Hank Williams


A new three-CD collection from Time Life of previously unreleased and rare recordings by Hank Williams presents the classic country singer and songwriter’s first radio program, 1949’s Health and Happiness show, plus his earliest recordings.

The Health and Happiness show - a syndicated program whose sponsors included Louisiana politician Dudley J. LeBlanc’s alcohol-filled tonic, Hadacol - feature Williams and his Drifting Cowboys performing his popular recordings and a hymn during nearly every show as well as Jerry Rivers’ fiddle solos and songs from Williams’ first wife, Audrey.

Unfortunately, being Mrs. Hank Williams didn’t make Audrey Williams a good vocalist. Her husband, no surprise, is never in danger of being upstaged.
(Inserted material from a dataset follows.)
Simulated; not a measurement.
{"formula": "BiInS3", "space_group": "Pnma", "property": "point defect", "of": {"defect": "N on S's site", "site": ["S", "4c", 0.3053, 0.25, 0.7095]}, "method": {"name": "HSE06 supercell at one k-point, with the atoms held where r²SCAN+rVV10 left them after a search in PBEsol, and corrected for its size", "program": "VASP 6.6.1, with our DFT code for the band gap and the permittivities, and pydefect 0.10.1 for the correction", "known_error": "Only two deep acceptors' levels were checked, which were 0.06 and 0.13 eV deeper than measured."}, "notes": ["Charges from +3 to −1 were calculated, in a supercell of 60 atoms whose images lie 10.1 Å apart. There, at one mean-value k-point, away from Γ, VASP relaxed 20 defect structures with PBEsol, and then, with r²SCAN+rVV10, the best at each charge that the defect held. A relaxation stops, often at its first step in the second functional, once it is predicted to gain under 4 meV more in the first or 8 meV in the second, and that gain is counted. One that runs out of steps may have up to 50 meV left. The size correction (after Kumagai and Oba) uses a static permittivity of 18 to 35 by axis. Of three sites it is on the one that is lowest at a charge of −1, by 0.01 and 0.51 eV in PBEsol. Its other charges were started only there, and on another site its levels may differ.", "The remaining notes are on the crystal's structure and ground state.", "Without spin–orbit coupling, the gap in r²SCAN+rVV10 of a compound of Pb, Bi or Po can be far wider than the real one, as it is in PbTe and Bi₂Te₃.", "With spin–orbit coupling a gap in r²SCAN+rVV10 is usually too narrow, so it needn't be nearer the real one than the gap without."], "caution": "Some of these results are doubtful; see the notes after them.", "values": {"host_band_gap_eV": 2.17, "stable_charges": [3, -1], "further_charges_may_be_stable": true, "transition_levels": [{"charges": "+3/-1", "above_valence_band_eV": 1.11, "below_conduction_band_eV": 1.06}]}, "structure": {"cell": {"a": 9.333, "b": 3.903, "c": 13.11}, "sites": [["Bi", "4c", 0.0166, 0.25, 0.155], ["In", "4c", 0.1571, 0.25, 0.5428], ["S", "4c", 0.1605, 0.25, 0.9776], ["S", "4c", 0.3053, 0.25, 0.7095], ["S", "4c", 0.4965, 0.25, 0.1153]], "relaxed_in": "r²SCAN+rVV10", "starting_structure": "a calculated one from the Alexandria database"}, "ground_state": {"method": "r²SCAN+rVV10", "program": "our DFT code", "energy_above_hull_meV_per_atom": 0, "magnetic_order": "none"}, "notes_on_the_results": {"notes": ["VASP then ran HSE06 on six of the defect's structures and on the perfect cell, with the atoms held. Those are the states that were stable in r²SCAN or might become so, and the hybrid hasn't tested any other charge. The valence-band top is the perfect cell's highest level, moved by r²SCAN's step from its k-point to the true top, and the gap of 2.2 eV is HSE06's by our DFT code. These values leave out spin–orbit coupling, which narrows the ground state's gap by 0.32 eV.", "As the Fermi level rises through the gap, the defect's charge goes from +3 to −1. (+3/−1) lies 1.11 eV above the valence-band top and 1.06 eV below the conduction-band bottom. It takes more than one electron at once (negative U), and there the charge +2 lies 0.35 eV higher, +1 lies 0.21 eV higher and 0 lies 0.30 eV higher.", "Counting from the valence-band top, the study from r²SCAN+rVV10's energies, in the same gap, has (+3/−1) at 0.99 eV.", "At a charge of −1, it has 1 In at 2.17 Å and 2 Bi at 2.20 Å, where S had 1 In at 2.59 Å and 2 Bi at 2.66 Å, and lies 0.5 Å off the site. At a charge of +3, it has 1 S at 1.70 Å, 1 In at 2.28 Å and 2 Bi at 2.34 to 2.40 Å, where S had 1 In at 2.59 Å and 2 Bi at 2.66 Å, and lies 0.7 Å off the site, and one S atom has moved 3.0 Å towards the defect's site.", "At a charge of +2, HSE06 leaves a force of 0.8 eV/Å, net of any in the perfect cell, on an atom of a localised state that misses being stable by 0.35 eV, so that state might gain up to some tenths of an eV by relaxing.", "At a charge of +3 and −1 at least one starting structure didn't settle, or rearranged the whole cell, and is left out.", "No charge more positive than +3 was calculated, though it may reach one, so a level may be missing. Only the nearest neighbours are listed, so longer bonds may be left out.", "The remaining notes are on the crystal's structure and ground state.", "Learned potentials relaxed some other structures of this formula and put them higher, and DFT didn't calculate them, so one may still be lower."]}, "run_times": {"this_property": ["Our DFT code, r²SCAN single point, 2 runs (20 atoms): 10 s (20 k-points) and 20 s (84 k-points) on 4 vCPUs (AMD EPYC).", "Our DFT code, r²SCAN single point with band energies, 2 runs (20 atoms, 20 k-points): 10 s (bands at 32 k-points) and 13 s (bands at 67 k-points) on 16 vCPUs (AMD EPYC).", "Our DFT code, r²SCAN single point with band energies, 3 runs (20 atoms): from 15 s (20 k-points, bands at 10 k-points) to 16 s (20 k-points, bands at 17 k-points) on 4 vCPUs (AMD EPYC), summing to 46 s.", "Our DFT code, HSE06 single point with band energies (20 atoms, 24 k-points, bands at 3 k-points): 90 s on 32 vCPUs (AMD EPYC).", "Our DFT code, r²SCAN DFPT Γ-point phonons, permittivity and Born charges with their ground state (20 atoms, 36 k-points, further k-points of its own for the field's response): 70 s on 16 vCPUs (AMD EPYC).", "pydefect, finite-size charge corrections, 32 runs: 2 to 4 s each on 4 vCPUs (AMD EPYC), summing to 79 s.", "Its runs, timed or not, include those on the perfect crystal, and the semilocal search for the defect's structures."]}}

Hearing Williams in the early years of his fame sing “Lovesick Blues,” “Wedding Bells,” “Lost Highway,” “A Mansion On The Hill,” “I’m So Lonesome I Could Cry” and more is worth the price of admission. In the space of a few minutes to the accompaniment of a few chords, Williams, the lyricist, always captures the human condition.
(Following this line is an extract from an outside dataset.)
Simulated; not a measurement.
{"formula": "VBO3", "space_group": "P2_1/m", "property": "magnetocrystalline anisotropy and orbital moments", "method": {"name": "r²SCAN with spin–orbit coupling, by second variation with a local stand-in for r²SCAN's exchange–correlation kernel in the spins' response", "program": "dft", "known_error": "Our tests hardly cover such a crystal, and so don't give its error."}, "notes": ["Orbital moments are means over a site's atoms, within atomic spheres, in second variation, and positive where parallel to the atom's spin.", "The finest k-mesh has 1,440 points, with 63 empty bands and a smearing of 0.05 eV.", "The remaining notes are on the crystal's structure and ground state.", "In our tests on oxides, the gap in r²SCAN with a U missed measured ones by 0.5 eV on average, and was about as often too wide as too narrow.", "r²SCAN+U can choose the wrong magnetic order, or give one to a crystal that really has none.", "With a U, an order of the d orbitals can distort a crystal far more than it really does."], "caution": "Some of these results are doubtful; see the notes after them.", "values": {"anisotropy_constant_MJ_per_m3": 0.061, "anisotropy_energy_meV_per_magnetic_atom": 0.018, "easy_axis": "b", "hard_axis": "[1 0 0.32]", "direction_is_clear_of_the_known_error": false, "spin_magnetisation_T": 0.49, "orbital_moments_μB": {"spins along b": {"V": -0.038}, "spins along [−0.21 0 1]": {"V": -0.035}}}, "measured": ["Measured on VBO3 (R-3c): net moment 0.362 μB/atom (from static magnetisation).", "Measured on VBO3 (R-3c): saturation moment per atom 0.362 μB (single crystal, static magnetisation)."], "structure": {"cell": {"a": 3.131, "b": 7.257, "c": 4.397, "beta": 108.57}, "sites": [["V", "2a", 0, 0, 0], ["B", "2e", 0.2757, 0.25, 0.562], ["O", "2e", 0.1075, 0.25, 0.2352], ["O", "4f", 0.3612, 0.0885, 0.735]], "relaxed_in": "r²SCAN+U (U = 1 eV on V)", "starting_structure": "a calculated one from the Alexandria database"}, "ground_state": {"method": "r²SCAN+U", "program": "dft", "energy_above_hull_meV_per_atom": 45, "magnetic_order": "ferromagnetic"}, "notes_on_the_results": {"notes": ["These values may be far off, even in sign, since it is an insulator whose V has 2 of one spin's d orbitals, and none of the other's, over 80% full.", "Spin–orbit coupling is added to the collinear state by second variation. In r²SCAN the spin moments within atomic spheres are V 1.56 μB. This calculation leaves out the U, so its moments and gap differ from the ground state's. Without spin–orbit coupling, and on a rough k-mesh, the gap is about 0.8 eV.", "The easiest direction comes out as b. Spins along [−0.21 0 1] cost 0.0181 meV per magnetic atom more, and along [1 0 0.32], the hardest, 0.1133. The barrier between the first two is K = 0.061 MJ/m³. K is less than semilocal functionals usually miss by in an insulator, so which direction is easier isn't settled.", "In meV per magnetic atom, the energy along [−0.21 0 1] less that along b is made of +0.0161 from spin–orbit coupling in second variation and +0.0020 from the dipolar fields of every atom's moment, an anion's too (without a sample's shape). Half the change in each element's spin–orbit energy is V +0.0168, B +0.0000, O −0.0005. That splits what two elements cause together equally between them, and would add up to the first part if second order were exact.", "The anisotropy field 2|K|/M would be 0.312 T and the hardness 0.56, but no field, magnetic hardness or energy product is given as a value, since K's sign isn't settled.", "The anisotropy is for 0 K, and includes the dipolar energy. We haven't tested the orbital moments against measurements. The anisotropy belongs to the distorted crystal, and can be quite different in space group Cmcm, with which the relaxation began.", "The remaining notes are on the crystal's structure and ground state.", "The crystal's relaxation began in space group Cmcm with 10 atoms in the primitive cell, and didn't keep that symmetry.", "The crystal lies 45 meV per atom above another structure of this formula, a measured one (COD 7209472) in space group R-3c."]}, "run_times": {"this_property": ["r²SCAN single point with force-theorem magnetic anisotropy, 2 runs (10 atoms, spin-polarised): 35 s (96 k-points) and 49 s (180 k-points) on 4 vCPUs (AMD EPYC).", "r²SCAN single point with force-theorem magnetic anisotropy (10 atoms, 180 k-points, 1,440-point k-mesh for the non-self-consistent bands, spin-polarised): 42 s on 16 vCPUs (AMD EPYC).", "pymatgen, Ewald sums of magnetic dipoles: 1 s on 4 vCPUs (AMD EPYC).", "Together these used 17 vCPU-minutes."]}}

The Health and Happiness shows and the previously released The Complete Mother’s Best Recordings also feature Williams’ spoken introductions to songs and parting words. Sounding like an old soul wise beyond his 26 years, he speaks with a mix of warmth and humility plus a seriousness that defies his entertainer status.

The Legend Begins’ third CD contains two recordings from 1938, when Williams was just 15, and four songs recorded in 1940. These primitive recordings are probably of most interest to Williams completists or super fans who must have everything he ever recorded. They do show, however, that this Alabama kid had something special.